The first of the two cases, Nautilus v. Biosig Instruments, began winding its way through the courts as the second case- Dow Chemical v. Nova– was brewing. In the Nautilus case, Biosig claimed that Nautilus had infringed its patents covering heart rate monitors. The monitors are embedded in the handlebars of gym equipment and are spaced from one another. The patent-at-issue disclosed and claimed that the monitor electrodes were mounted in a “spaced relationship with each other.” Nautilus claimed that the patent was unenforceable because the spacing limitation was too vague. Biosig, on the other hand, claimed that an engineer skilled in the art would be able to determine the correct configuration by trial and error.
Nautilus had prevailed in the district court, but the Court of Appeals for the Federal Circuit reversed the trial court’s decision.
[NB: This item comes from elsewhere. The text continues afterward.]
Simulation summary

With rev-vdW-DF2//r²SCAN+rVV10, we obtain for the reaction OH* + ethanedithiol → C2H5S2* + H2O (ethanedithiol = 1,2-ethanedithiol) on a-Al2O3 with a surface OH coverage of 7.2 per nm² (1.11 nm² supercell) (remark: r2SCAN+rVV10 missed its lab check on barriers; one patch of a glass that a learned potential made; the slab has a lower form) an activation barrier relative to the adsorbed state of 0.53 eV and an apparent activation energy relative to the separated reactants of -0.46 eV. Calculations on the reaction Ge-H* + SiMe3(NMe2) → Ge-SiMe3* + HNMe2 (ligand exchange on a hydrogen-ended surface) on germanium (100)-(2×1) surface, dimer dangling bonds each saturated by one H (1.28 nm² surface cell) with RPBE//r²SCAN+rVV10 (remark: not checked against measurements) yield an Ea from the adsorbed state of 1.08 eV, a TS energy vs. separated reactants of 1.40 eV, a reverse activation barrier measured from the adsorbed final state of 1.13 eV and an overall energy barrier including desorption (largest rise from any state to a later one) of 1.40 eV. With HSE06-D3(BJ)//r²SCAN+rVV10, we obtain for the reaction C3H9OSi* + H* → C3H10OSi at a full inhibitor layer of chlorotrimethylsilane (bound by SiMe3Cl + H* → SiC3H9* + HCl; 2.5 per nm²) on a-HfO2 with a surface OH coverage of 6.7 per nm² (1.19 nm² supercell) (remark: r2SCAN+rVV10 missed its lab check on layers' densities and losses; one patch of a glass that a learned potential made) an activation energy barrier of 0.80 eV, an E_rxn, adsorbed final state of 0.78 eV, a reaction energy with products at infinite separation of 2.31 eV and a desorption energy E_des of the gas-phase product of 1.53 eV. With HSE06-D3(BJ)//r²SCAN+rVV10, we obtain for the etch step (*Si)SiH3 + HF(g) + H2O(g) → *SiH + H2O(g) + SiH3F(g) (HF breaking the last Si-Si back bond, with H2O as the proton's relay) on Si(111), with one H on each top Si atom (1.15 nm² cell) (remark: r2SCAN+rVV10 missed its lab check on barriers) an Ea (from the adsorbed state) of 1.37 eV, an ETS (relative to separated reactants) of 0.71 eV and an E(TS) − E(adsorbed products) of 1.86 eV. With rev-vdW-DF2//r²SCAN+rVV10, we obtain for the reaction Si2H6(g) → Si2H5* + H* (dissociative adsorption; Si2H5 goes to the C atom and H to the Si atom) at the two atoms of one dimer (bare Si and bare C) on clean Si(001)-(2×1) (2.36 nm² surface cell) (remark: r2SCAN+rVV10 missed its lab check on barriers) an Ea from the adsorbed state of 0.10 eV, a TS energy vs. separated reactants of -0.31 eV, an activation energy of the reverse reaction of 1.97 eV and a ΔE‡_overall, largest rise from any state to a subsequent one of 0.10 eV. Calculations on the reaction WF6 → WF5* + F* (opening one of the surface's Si-O bonds) on amorphous SiO2 with 4.1 OH per nm² (1.45 nm² cell) with r²SCAN+rVV10 (remark: this method missed its lab check on barriers; one patch of a glass that a learned potential made; the slab has a lower form) yield an activation barrier relative to the adsorbed state of 0.85 eV and an apparent activation energy relative to the separated reactants of 0.28 eV. With r²SCAN+rVV10, we obtain for the reaction SiH2(g) + Cl* → SiH2Cl* (insertion in a surface bond) at a surface Ge atom next to Si on Cl-terminated Si(001)-(2×1) (2.36 nm² surface cell) (remark: not checked against measurements; a higher saddle may lie on the way; a lower path may exist) an Ea from the adsorbed state of 1.13 eV and an activation energy of the reverse reaction of 2.50 eV. With r²SCAN+rVV10, we obtain for the etch step *TaCl3 + *Cl → TaCl4(g) (the Ta is an adatom, and takes Cl from the terrace) on Ta(110) at a terrace loading of 3.3 Cl/nm² (1.23 nm² surface cell) (remark: not checked against measurements; a structure isn't fully relaxed; its electronic state is in doubt) an activation energy Ea of 0.94 eV and an Ea,reverse relative to an intermediate of 0.06 eV. Calculations on the etch step *AsH + HBr(g) → Br (on 2 Ga) + *AsH-H (HBr splitting its H-Br bond) on GaAs(100)-(2×2), ending in As dimers with one H each (1.28 nm² surface cell) with RPBE//r²SCAN+rVV10 (remark: not checked against measurements) yield an Ea from the adsorbed state of 0.73 eV, an ETS relative to the separated reactants of 0.82 eV, an activation energy of the reverse reaction of 1.32 eV and a max_(i<j) (Ej − Ei) along the reaction path of 0.82 eV. Calculations on the reaction Ta(NMe2)5 → Ta(NMe2)4* + NMe2* (dissociative adsorption) on bare amorphous InGaZnO4 (1.16 nm² surface cell) with rev-vdW-DF2//r²SCAN+rVV10 (remark: r2SCAN+rVV10 missed its lab check on barriers; one patch of a glass that a learned potential made; other bonds change too) yield an Ea from the adsorbed state of 0.67 eV, a TS energy vs. separated reactants of -1.76 eV, an activation energy of the reverse reaction of 1.39 eV and a ΔE‡_overall, largest rise from any state to a subsequent one of 0.67 eV. With r²SCAN+rVV10, we obtain for the reaction C3H9Si* + H2O → C3H10Si + OH* at a full inhibitor layer of (dimethylamino)trimethylsilane (bound by SiMe3(NMe2) → SiC3H9* + C2H6N*; 1.3 per nm²) on clean C54-TiSi2(001) surface (1.57 nm² supercell) (remark: this method missed its lab check on layers' densities and losses; the slab has a lower form) an activation barrier relative to the adsorbed state of 0.60 eV, an apparent activation energy relative to the separated reactants of -0.10 eV, a ΔE_rxn (separated reactants → adsorbed products) of -1.35 eV, a reaction energy from the separated reactants to the separated products of -0.69 eV and a desorption energy E_des of the gas-phase product of 0.66 eV. Calculations on the reaction Ta(NtBu)(NMe2)3 → Ta(NtBu)(NMe2)2* + NMe2* (Ta(NtBu)(NMe2)3 = (tert-butylimido)tris(dimethylamido)tantalum) on pristine Ru(0001) (1.01 nm² supercell) with r²SCAN+rVV10 (remark: this method missed its lab check on barriers; crowded by its periodic images) yield an activation barrier relative to the adsorbed state of 0.38 eV and an apparent activation energy relative to the separated reactants of -3.64 eV.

The case was appealed to the U.S. Supreme Court and the court accepted the case in order to clarify the law of indefiniteness, which was itself a somewhat vague concept. For example, at the time, the appeals court analyzed indefiniteness in terms of whether a claim is or is not “amenable to construction” or “insolubly ambiguous.”
The Supreme Court, however, considered the appeals court’s test itself to be too vague, noting that it “can leave the courts and patent bar at sea without a reliable compass.” The Court’s solution was a new test, namely:
A patent is indefinite if its claims fail to inform with reasonable certainty, those skilled in the art, about the scope of the invention.
At the time the Supreme Court decision in Nautilus came out, the Dow Chemical case had made its way to the Court of Appeals for the Federal Circuit. Leading up to the appeal, Nova (defendant in the Dow case) had really taken a beating. In particular, Nova had lost multiple cases against Dow and and had paid it over 100 million in lost profits and royalties.
The Supreme Court’s decision in Nautilus, however, was a game changer and Nova used the case to argue before the Circuit Court that Dow’s patent claims were indefinite. Nova and Dow both make ethylene polymer compositions, which are a type of plastic film. One important aspect of the type of polymers at issue in the case is their ability to retain their strength when the gauge (i.e. thickness) is decreased. The claim terms at issue had to to with describing certain characteristics of the polymer, such as how it performed under under strain.
In light of the Nautilus decision, Nova argued that Dow’s claim limitation stating that polymer displacement in response to strain (or “slope of strain hardening coefficient”) be “greater than or equal to 1.3” was indefinite. Unfortunately for Dow, the court found that the slope of strain hardening could be calculated in four different ways, each of which will give a different result.
The Federal Circuit reversed its earlier decision in Nova, in light of the new test for indefiniteness from Nautilus:
We conclude that our prior decision is not binding on the issue of indefiniteness because Nautilus changed the applicable law.
Surprisingly, though, the same hadn’t happened in the Nautilus case. In that case, on remand from the Supreme Court, the Court of Appeals for the Federal Circuit didn’t find that Biosig’s claims were indefinite- notwithstanding the change in the law.